Difference: - Full SVD: \(U\) is \(m \times m\), \(V\) is \(n \times n\). - Compact SVD: Retains only columns corresponding to non-zero singular values. If rank is \(r\), \(U_r\) is \(m \times r\) and \(V_r\) is \(n \times r\). Significance: Compact SVD discards basis vectors that do not contribute to the result, making it more computationally efficient.

9. [Application] Why is SVD used for image compression?

Solution

Principle: 1. An image is a matrix \(A\) of pixel values. 2. Natural images have high local correlation, meaning singular values decay rapidly. 3. By keeping only the top \(k\) singular values (truncated SVD), we reconstruct a visually near-lossless image with very little data. 4. This reduces storage from \(mn\) to \((m+n)k\).

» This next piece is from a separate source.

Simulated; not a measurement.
{"step": "SiI* → I* + Si*", "face": "IrSi(011)", "about": "Part of a network of reactions for the thermal atomic layer deposition of IrSi on itself. The slab was cut from the crystal at rev-vdW-DF2's lattice (a = 5.556, b = 3.295, c = 6.265 Å), and is 7.4 Å thick, with its lowest 50% of atoms held and Si outermost. In rev-vdW-DF2 it had the lowest surface energy, by only 1 to 3%, of 38 endings of 9 low-index faces that aren't polar, each in its smallest cell, at chemical potentials midway between those of the film's equilibria with its two neighbouring solids. In rev-vdW-DF2's tests of this slab with Cl, CO and an adatom, a finer k-mesh than the energies' moved an energy of adsorption by up to 0.03 eV (1.6%), and more held layers by 0.07 eV (4.1%), where the percentages are of those energies' mean size.", "method": "Plane-wave PAW DFT in our DFT code. rev-vdW-DF2 made the structures and vibrations, from starts that learned potentials proposed, and r²SCAN+rVV10, optB88-vdW and RPBE are single points on those structures. optB88-vdW is close kin to rev-vdW-DF2, so their agreement shows little, and RPBE has no dispersion, so it binds large fragments too weakly. A star marks what is adsorbed. Each fragment is alone in its cell on a clean face, where a film that grows is crowded and rough. Energies are electronic, with no zero-point energy unless they say so. The slab is Ir48Si48, with its lowest 48 atoms held, in a cell of 1.57 nm² by 25 Å, with a dipole correction. Its k-mesh is 2×2 shifted for structures and 2×2 shifted for energies, which are extrapolated from a Gaussian smearing of 0.2 eV. Each energy had a search for lower electronic states. rev-vdW-DF2's also tested for a magnet, and the other methods have spin only where it found one. Reactants and products are each at their lowest found, and apart, from runs that aren't among those timed here. Atoms count as bonded within 1.22 times the sum of their covalent radii plus 0.1 Å, and hollows of different stacking aren't told apart.", "search": "The learned potential PET-MAD began 18 scans and 40 guesses with the bonds half made, and refined the lowest, which it also tried at 24 other places. Another learned potential climbed from 32 copies of the lowest tops. DFT tried 3 of the lowest paths, and a lower one may exist. Moves between sites and conformers are taken to be faster than the step. One calculator jumped between all these structures, which is the likely cause of any warning on its trajectory's energy.", "known_errors": ["Against 15 barriers of small molecules on Ru, Rh, Ir and NiAl, derived from measurements (three are those of functionals that match molecular beams, one of them RPBE), the mean absolute error was 0.41 eV (46% of the mean size) in rev-vdW-DF2, 0.50 (55%) in r²SCAN+rVV10, 0.35 (39%) in optB88-vdW and 0.16 (18%) in RPBE. On average rev-vdW-DF2 put the 7 from the gas 0.56 eV (77%) too low, the 5 splittings on the surface 0.29 eV (31%) too low and the 3 recombinations 0.28 eV (22%) too high. In rev-vdW-DF2, 29 differences between them of over 0.2 eV (0.87 on average) were 58% off, and 86% had the right sign. So rev-vdW-DF2 missed our pass mark (0.2 eV and 25%, with differences under 50% off and 85% right in sign). RPBE met it. Trends between faces are barely tested. No measured case had a halogen, a precursor or a large ligand, or was on Mo or a silicide.", "A random 162 steps were searched again on PET-MAD alone, about three times as hard and from another seed. In rev-vdW-DF2 its top was over 0.1 eV lower (about 14% of a typical barrier) in 24, and that much higher in 11. Only 10 of the lower ones were converged saddles that lead to the products, and those were at most 0.5 eV lower.", "As a test of the program alone, VASP made r²SCAN+rVV10 single points on the same structures for 83 steps of smaller fragments without spin. Its barriers differed from our DFT code's by a mean 0.003 eV (0.5% of their mean size), and by at most 0.01."], "outcome": "The top is a saddle that was converged on DFT's forces, with a negative curvature along its mode. DFT relaxations from its two sides gave the structures before and after it.", "top_above_the_reactants_eV": {"rev-vdW-DF2": 0.05, "r²SCAN+rVV10": 0.06, "optB88-vdW": 0.07, "RPBE": 0.05, "range": "0.02 eV, of values near zero (0.02 eV without RPBE)"}, "reaction_energy_eV": {"rev-vdW-DF2": -0.17, "r²SCAN+rVV10": -0.24, "optB88-vdW": -0.14, "RPBE": -0.33, "range": "0.19 eV, 86% of their mean size (0.10 eV without RPBE)", "signs": "agree"}, "rates": {"about": "By transition-state theory, at kT/h over the highest in free energy of the top and the two sides, with no tunnelling, diffusion or count of equivalent paths. Where two fragments meet, a constant is per site, and is to be multiplied by both coverages. The adsorbate's atoms vibrate harmonically on a rigid slab, with imaginary modes and those under 50 cm⁻¹ raised to that, which understates the entropy of what is loosely bound.", "°C": [200, 300, 400], "forward": {"rev-vdW-DF2_zero_point_change_to_the_top_eV": -0.01, "rev-vdW-DF2_prefactor_over_the_top_at_300_°C_per_s": "3.2e+12", "log10_rate_constant_per_s": {"rev-vdW-DF2": [12.0, 12.1, 12.2], "r²SCAN+rVV10": [11.9, 12.0, 12.1], "optB88-vdW": [11.8, 11.9, 12.0], "RPBE": [12.1, 12.2, 12.2], "range": [0.3, 0.3, 0.2], "range_without_RPBE": [0.2, 0.2, 0.2]}}, "backward": {"rev-vdW-DF2_zero_point_change_to_the_top_eV": -0.01, "rev-vdW-DF2_prefactor_over_the_top_at_300_°C_per_s": "3.9e+12", "log10_rate_constant_per_s": {"rev-vdW-DF2": [10.3, 10.7, 11.0], "r²SCAN+rVV10": [9.5, 10.0, 10.4], "optB88-vdW": [10.4, 10.8, 11.1], "RPBE": [8.6, 9.3, 9.8], "range": [1.8, 1.5, 1.3], "range_without_RPBE": [0.9, 0.8, 0.7]}}}, "in_rev-vdW-DF2": {"apart": {"SiI*": "Si to 2 Ir; I to 1 Si", "I*": "I to 1 Si", "Si*": "Si to 3 Ir and 2 Si"}, "along_the_path": {"before": {"eV_against_the_top_on_the_structures_mesh": -0.05, "parting_Si1–I2_Å": 3.07, "bonded": "Si to 2 Ir; I to 1 Si"}, "top": {"eV_against_the_top_on_the_structures_mesh": 0.0, "parting_Si1–I2_Å": 3.43, "bonded": "Si to 2 Ir; I to 1 Si"}, "after": {"eV_against_the_top_on_the_structures_mesh": -0.21, "parting_Si1–I2_Å": 4.47, "bonded": "Si to 3 Ir and 2 Si; I to 1 Si"}}, "at_the_top": {"bonds_to_the_slab_Å": {"Si1–Ir(s)": [2.34, 2.44], "I2–Si(s)": [2.53]}, "bader_charge_e": 0.35, "bader_charges_e": {"Si1": 0.8, "I2": -0.45}, "work_function_eV": {"clean": 4.95, "with_it": 5.05}, "d_band_centre_of_the_bonded_atoms_when_clean_eV": -2.11, "largest_move_of_a_slab_atom_Å": 0.2, "wavenumbers_cm-1": "59i 28 36 129 193 332", "structure_Å": "Si1 0.00 0.00 1.18; I2 -2.88 -1.11 2.70; Ir(s) -1.28 0.26 -0.76; Ir(s) 0.75 -1.64 -0.47; Si(s) -3.22 -0.92 0.19"}}, "doubts": [], "run_times": ["a search for a fragment's poses with the learned potential PET-MAD (98 atoms): 210 s on 16 vCPUs (Intel Xeon).", "a search for a step's saddles with the learned potential PET-MAD (98 atoms): 666 s on 16 vCPUs (AMD EPYC).", "rev-vdW-DF2 search for a saddle and its ends in our DFT code, with the learned potential PET-MAD choosing the steps (98 atoms): 966 s on 16 vCPUs (Intel Xeon).", "rev-vdW-DF2 relaxation of a slab in our DFT code (96 atoms): 55 s on 16 vCPUs (AMD EPYC).", "rev-vdW-DF2 single point on a slab in our DFT code, with a search for lower electronic states, 3 runs (96 to 98 atoms): 29 to 266 s each on 16 vCPUs (AMD EPYC).", "r²SCAN+rVV10 single point on a slab in our DFT code, with a search for lower electronic states, 2 runs (96 to 98 atoms): 116 to 227 s each on 16 vCPUs (AMD EPYC, Intel Xeon).", "optB88-vdW single point on a slab in our DFT code, with a search for lower electronic states, 2 runs (96 to 98 atoms): 31 to 63 s each on 16 vCPUs (AMD EPYC, Intel Xeon).", "RPBE single point on a slab in our DFT code, with a search for lower electronic states, 2 runs (96 to 98 atoms): 21 to 29 s each on 16 vCPUs (AMD EPYC).", "searches for saddles and their ends with a learned potential, and not DFT (98 atoms): 20 s on one shared H100.", "rev-vdW-DF2 force constants of an adsorbate by finite differences in our DFT code (98 atoms): 335 s on 16 vCPUs (Intel Xeon)."]}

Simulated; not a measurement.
{"formula": "Ba3SrSn2O6", "space_group": "P-3m1", "property": "infrared spectrum", "method": {"name": "r²SCAN, from the harmonic vibrations at Γ and the Born charges", "program": "dft", "known_error": "In our tests of r²SCAN on 200 measured infrared and Raman lines of 41 crystals, half of the frequencies were within 1.6% and nine in ten within 7%, soft ones worst, but no intensity was compared with a measurement."}, "notes": ["By symmetry, the optical modes are 4A1g + 5Eg, seen in Raman spectra alone; 5A2u + 6Eu, seen in infrared spectra alone; and A1u + A2g, seen in neither.", "Only a few kinds of bond are examined in naming a mode's motion, so it may also stretch others.", "The lines are at their harmonic, transverse frequencies, and a negative one is imaginary. Stability away from Γ wasn't calculated. Intensities are areas, averaged over directions and for a mole of the formula as it's written. A relative one has the largest as 100, and is null where symmetry forbids the line. Brackets give the direction of the field that is absorbed. Only the main shares of the kinetic energy are given.", "The values leave out spin–orbit coupling.", "The remaining notes are on the crystal's structure and ground state.", "The gap in r²SCAN is typically 20 to 30% too narrow, by our tests."], "caution": "Some of these results are doubtful; see the notes after them.", "values": {"infrared_active_lines": 11, "strongest_line_cm-1": null, "as_calculated_for_the_unstable_structure": {"strongest_line_cm-1": 553, "its_intensity_km_per_mol": 2852, "total_intensity_km_per_mol": 7486, "highest_polar_longitudinal_frequency_cm-1": 666, "lines": [{"frequency_cm-1": -124, "symmetry": "A2g", "relative_intensity": null, "raman_active": false, "kinetic_energy": "O 100%", "motion": "turns SnO₃ groups"}, {"frequency_cm-1": -100, "symmetry": "A1u", "relative_intensity": null, "raman_active": false, "kinetic_energy": "O 100%", "motion": "turns SnO₃ groups"}, {"frequency_cm-1": -20, "symmetry": "Eu (⊥ c)", "relative_intensity": 25, "raman_active": false, "kinetic_energy": "Ba 65%, O 25%"}, {"frequency_cm-1": -11, "symmetry": "Eg", "relative_intensity": null, "raman_active": true, "kinetic_energy": "Ba 55%, O 42%"}, {"frequency_cm-1": 87, "symmetry": "Eu (⊥ c)", "relative_intensity": 13, "raman_active": false, "kinetic_energy": "Ba 73%"}, {"frequency_cm-1": 88, "symmetry": "A2u (∥ c)", "relative_intensity": 3, "raman_active": false, "kinetic_energy": "Ba 82%"}, {"frequency_cm-1": 96, "symmetry": "A1g", "relative_intensity": null, "raman_active": true, "kinetic_energy": "Ba 90%"}, {"frequency_cm-1": 100, "symmetry": "Eg", "relative_intensity": null, "raman_active": true, "kinetic_energy": "Ba 37%, O 33%, Sn 30%"}, {"frequency_cm-1": 128, "symmetry": "Eu (⊥ c)", "relative_intensity": 14, "raman_active": false, "kinetic_energy": "O 75%, Sn 18%", "motion": "turns SnO₃ groups"}, {"frequency_cm-1": 133, "symmetry": "Eg", "relative_intensity": null, "raman_active": true, "kinetic_energy": "Sn 57%, O 38%", "motion": "turns SnO₃ groups"}, {"frequency_cm-1": 135, "symmetry": "A2u (∥ c)", "relative_intensity": 9, "raman_active": false, "kinetic_energy": "Ba 51%, Sr 21%, Sn 18%"}, {"frequency_cm-1": 166, "symmetry": "A1g", "relative_intensity": null, "raman_active": true, "kinetic_energy": "Sn 78%", "motion": "shifts SnO₃ groups"}, {"frequency_cm-1": 194, "symmetry": "Eu (⊥ c)", "relative_intensity": 6, "raman_active": false, "kinetic_energy": "Sr 79%"}, {"frequency_cm-1": 219, "symmetry": "A2u (∥ c)", "relative_intensity": 8, "raman_active": false, "kinetic_energy": "Sr 60%, Ba 18%, Sn 16%"}, {"frequency_cm-1": 245, "symmetry": "Eu (⊥ c)", "relative_intensity": 11, "raman_active": false, "kinetic_energy": "O 87%", "motion": "bends SnO₃ groups"}, {"frequency_cm-1": 271, "symmetry": "Eg", "relative_intensity": null, "raman_active": true, "kinetic_energy": "O 93%", "motion": "bends SnO₃ groups"}, {"frequency_cm-1": 294, "symmetry": "A2u (∥ c)", "relative_intensity": 44, "raman_active": false, "kinetic_energy": "O 76%, Sn 24%", "motion": "bends SnO₃ groups"}, {"frequency_cm-1": 377, "symmetry": "A1g", "relative_intensity": null, "raman_active": true, "kinetic_energy": "O 92%", "motion": "bends SnO₃ groups"}, {"frequency_cm-1": 553, "symmetry": "Eu (⊥ c)", "relative_intensity": 100, "raman_active": false, "kinetic_energy": "O 92%", "motion": "stretches Sn–O antisymmetrically"}, {"frequency_cm-1": 560, "symmetry": "Eg", "relative_intensity": null, "raman_active": true, "kinetic_energy": "O 94%", "motion": "stretches Sn–O antisymmetrically"}, {"frequency_cm-1": 627, "symmetry": "A2u (∥ c)", "relative_intensity": 28, "raman_active": false, "kinetic_energy": "O 94%", "motion": "stretches Sn–O symmetrically"}, {"frequency_cm-1": 681, "symmetry": "A1g", "relative_intensity": null, "raman_active": true, "kinetic_energy": "O 95%", "motion": "stretches Sn–O symmetrically"}]}}, "structure": {"cell": {"a": 6.256, "c": 7.099}, "sites": [["Ba", "1a", 0, 0, 0], ["Ba", "2d", "1/3", "2/3", 0.3818], ["Sr", "1b", 0, 0, 0.5], ["Sn", "2d", "1/3", "2/3", 0.8617], ["O", "6i", 0.1772, 0.8228, 0.7043]], "relaxed_in": "r²SCAN", "starting_structure": "a calculated one from the Alexandria database"}, "ground_state": {"method": "r²SCAN", "program": "dft", "energy_above_hull_meV_per_atom": 14, "magnetic_order": "none"}, "notes_on_the_results": {"notes": ["No line or strength counts as a value, since the structure is unstable.", "The Born charges, as means over directions and each element's atoms, are 2.64 for Ba, 2.82 for Sr, 1.69 for Sn and −2.35 for O. A line's dipole needn't follow from the mean Born charges, since their principal values run from −3.27 to −1.68 for O.", "An imaginary frequency means that in r²SCAN the crystal would distort along that vibration. Moving the atoms along the vibration at 124i cm⁻¹ would lower the space group to P-3."]}, "run_times": {"this_property": ["r²SCAN DFPT Γ-point phonons, permittivity and Born charges with their ground state (12 atoms, 100 k-points, further k-points of its own for the field's response): 36 s on 16 vCPUs (Intel Xeon)."]}}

10. [Condition] Express the condition number \(\kappa(A)\) using singular values.

Solution

Conclusion: For a non-singular square matrix, \(\kappa(A) = \sigma_{\max} / \sigma_{\min}\). Significance: This shows that if a matrix has a singular value very close to 0, it is "ill-conditioned," making its inversion extremely sensitive to noise.

Chapter Summary

SVD is the ultimate weapon for solving real-world linear algebra problems:

  1. Universality: It bridges the gap between square and rectangular, full-rank and deficient matrices, providing a unified analytic perspective for all linear mappings.
  2. Energy Concentration: By ordering singular values, SVD identifies the "most important" components of data, providing mathematical criteria for compression and dimensionality reduction.
  3. Numerical Robustness: As the basis for pseudoinverses and least squares solutions, SVD exhibits high stability against ill-conditioned matrices, serving as the final line of defense in engineering computations.